PASSAGE PROVIDED:
Re: [PATCH 0/9] Allow sparse streams for block devices

Daniel P. Berrangé <berrange@xxxxxxxxxx> · Fri, 3 Jul 2020 12:53:32 +0100

On Fri, Jul 03, 2020 at 01:50:22PM +0200, Michal Privoznik wrote:
> On 7/3/20 1:34 PM, Daniel P. Berrangé wrote:
> > On Fri, Jul 03, 2020 at 12:28:41PM +0200, Michal Privoznik wrote:
> > > The way our sparse streams are implemented is:
> > > 
> > > 1) user facing APIs (virStreamSparseRecvAll() and virStreamSparseSendAll()) take
> > >     callbacks as arguments. These callbacks read/write data or determine if there
> > >     is a hole in the underlying file and big it is.
> > > 
> > > 2) libvirtd has something similar - virFDStream, except here the functions for
> > >     read/write of data and hole handling are called directly.
> > > 
> > > Sparse streams were originally implemented for regular files only => both ends
> > > of stream has to be regular files. This limitation exists because the callbacks
> > > from 1) (implemented in virsh for vol-download/vol-upload commands) and also
> > > from 2) (which is basically the same code) uses lseek(..., SEEK_DATA) and/or
> > > lseek(..., SEEK_HOLE) to get map of allocated file blocks. They also take a
> > > shortcut (valid for regular files) - when one side of the stream is asked to
> > > create a hole it merely lseek() + ftruncate(). For regular files this creates a
> > > hole and later, when somebody reads it all they get is zeroes.
> > > 
> > > Neither of these two approaches work for block devices. Block devices have no
> > > notion of data/hole sections [1], nor can they be truncated. What we can do
> > > instead is read data from the block device and check if its full of zeroes. And
> > > for "creating a hole" we just write zeroes of requested size.
> > > 
> > > There is a follow up patch that I am working on: this implementation I'm
> > > posting here has one disadvantage: after some blocks are read from the
> > > block device and they are found to contain data, the whole buffer is
> > > freed only to be read again. For instance, when uploading volume,
> > > virshStreamInData() is called at the beginning to check if the file
> > > containing data to upload doesn't start with a hole. If the file is a
> > > block device, then virFileInDataDetectZeroes() is called which reads
> > > 1MiB from it, finds (say) data and throws the buffer away. Then
> > > virshStreamSource() is called, which reads the 1MiB buffer again.
> > > The patch is still under development though.
> > 
> > Was there a particular user/app feature request for this support ?
> 
> Yes, see BZ linked in 9/9.
> 
> https://bugzilla.redhat.com/show_bug.cgi?id=1852528
> 
> Apparently, VDSM uses streams to copy volumes around.

Ah I see. We might want to ask them if they would find it useful if we
added an NBD alternative.

> > I'm wondering about the likely use case, because if I was starting
> > over from scratch I'd never implement stream support for storage
> > volumes. Instead I would add APIs for starting/stopping a qemu-nbd
> > server attached to the volume. Probably don't even need a start/
> > stop pair, could just run in single client mode where we pass back
> > an opened client FD, and have qemu-nbd exit when this is closed.
> > 
> > Depending on the user requesting sparse support for blockdevs it
> > may still make sense to provide them an NBD solution, especially
> > if they're likely to have followup feature requests already handled
> > by NBD.

EXERCISE:
Using the email thread on sparse streams for block devices, answer these in order, numbering each reply to match.
1. Which two user-facing APIs are said to take callbacks as arguments?
2. How much data does virFileInDataDetectZeroes() read from the block device?
3. According to the thread, what does VDSM apparently use streams for?

DATA SHOWN:
{"compound": "Cu2AsTeSe2", "space_group": "Cmc21", "method": "DFT (r2SCAN)", "average Bader volume per Cu atom [Å³]": 15.5, "average Bader volume per As atom [Å³]": 23.9, "average Bader volume per Te atom [Å³]": 35.1, "average Bader volume per Se atom [Å³]": 27.2}
{"compound": "ScHf4Fe5", "space_group": "P4/mmm", "method": "DFT (r2SCAN)", "Im ε_inter at ħω = 0.5 eV": 4.6, "Im ε_inter at ħω = 0.75 eV": 6.4, "Im ε_inter at ħω = 1 eV": 14, "Im ε_inter at ħω = 1.25 eV": 19, "Im ε_inter at ħω = 1.5 eV": 24, "Im ε_inter at ħω = 2 eV": 23}
{"compound": "TlPuO3", "space_group": "Fd-3m", "method": "DFT (r2SCAN)", "me* (DOS) [mₑ]": 0.35, "effective conduction band density of states (300 K) [cm⁻³]": 5.3e+18, "spacing of the two lowest conduction bands in the spin channel of the CBM [eV]": 0.23, "spin splitting between the conduction band edges [eV]": 0.08, "hole effective mass mp* [mₑ]": 5.5, "m*_DOS,h [mₑ]": 6.1}
{"compound": "CdInF3", "space_group": "C2/m", "method": "r2SCAN+rVV10", "effective mass of electrons [mₑ]": 0.57}
{"compound": "IrTe2Cl", "space_group": "R3m", "method": "r2SCAN+rVV10", "hole effective mass in the ab plane [mₑ]": 1.6, "mh* (∥ c) [mₑ]": 2.8}
{"compound": "Tl3IF2", "space_group": "P21/m", "method": "r2SCAN+rVV10 shifted to the HSE06 gap", "refractive index in the long-wavelength limit": 2.26, "high-frequency relative permittivity": 5.13, "refractive index at a wavelength of 589 nm": 2.40, "optical birefringence (λ → ∞)": 0.057, "double refraction for 589 nm light": 0.078, "Vd": 12}
{"compound": "ZrTiGa", "space_group": "P4/nmm", "method": "DFT (r2SCAN)", "Im ε_inter at ħω = 3 eV": 15, "Im ε_inter at ħω = 5 eV": 7.0}
{"compound": "V6Mo5Ge", "space_group": "Immm", "method": "DFT (r2SCAN)", "ΔHf [eV/atom]": -0.17}
{"compound": "Sc5Si3", "space_group": "P63/mcm", "method": "DFT (r2SCAN)", "Im ε_inter at ħω = 0.5 eV": 29, "Im ε_inter at ħω = 0.75 eV": 21, "Im ε_inter at ħω = 1 eV": 22, "Im ε_inter at ħω = 1.25 eV": 20, "Im ε_inter at ħω = 1.5 eV": 25, "Im ε_inter at ħω = 2 eV": 20}
{"compound": "Y4NiRu2", "space_group": "R-3m", "method": "DFT (r2SCAN)", "remark": "metallic, and in good metals electrons carry most of the heat", "bulk modulus divided by modulus of rigidity": 2.87, "vl [km s⁻¹]": 4.40, "transverse elastic wave velocity vt [km s⁻¹]": 2.15, "Debye-averaged speed of sound [km s⁻¹]": 2.41, "Debye temperature (ΘD) [K]": 256, "minimum lattice thermal conductivity [W/m-K]": 0.62}
{"compound": "YOsB4", "space_group": "Pbam", "method": "DFT (r2SCAN)", "Y 4d electron count per atom (filled states)": 2.0, "occupied Y 4d band center relative to the Fermi level [eV]": -4.49, "Os 5d electron count per atom (filled states)": 6.7, "occupied Os 5d band center relative to the Fermi level [eV]": -3.73, "B 2p electron count per atom (filled states)": 2.5, "occupied B 2p band center relative to the Fermi level [eV]": -5.17}
{"compound": "ZrSnO4", "space_group": "I41/a", "method": "DFT (r2SCAN)", "electric field gradient Vzz at Zr [×10²¹ V/m²]": 2.91, "EFG asymmetry (Zr)": 0.00, "magnitude of the Zr quadrupole coupling constant [MHz]": 12.4, "highest ν_NQR(Zr) [MHz]": 3.71, "electric field gradient Vzz at Sn [×10²¹ V/m²]": 11.4, "EFG asymmetry (Sn)": 0.00}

ANSWER BOX:
1. virStreamSparseRecvAll() and virStreamSparseSendAll()
2. 1MiB
3. To copy volumes around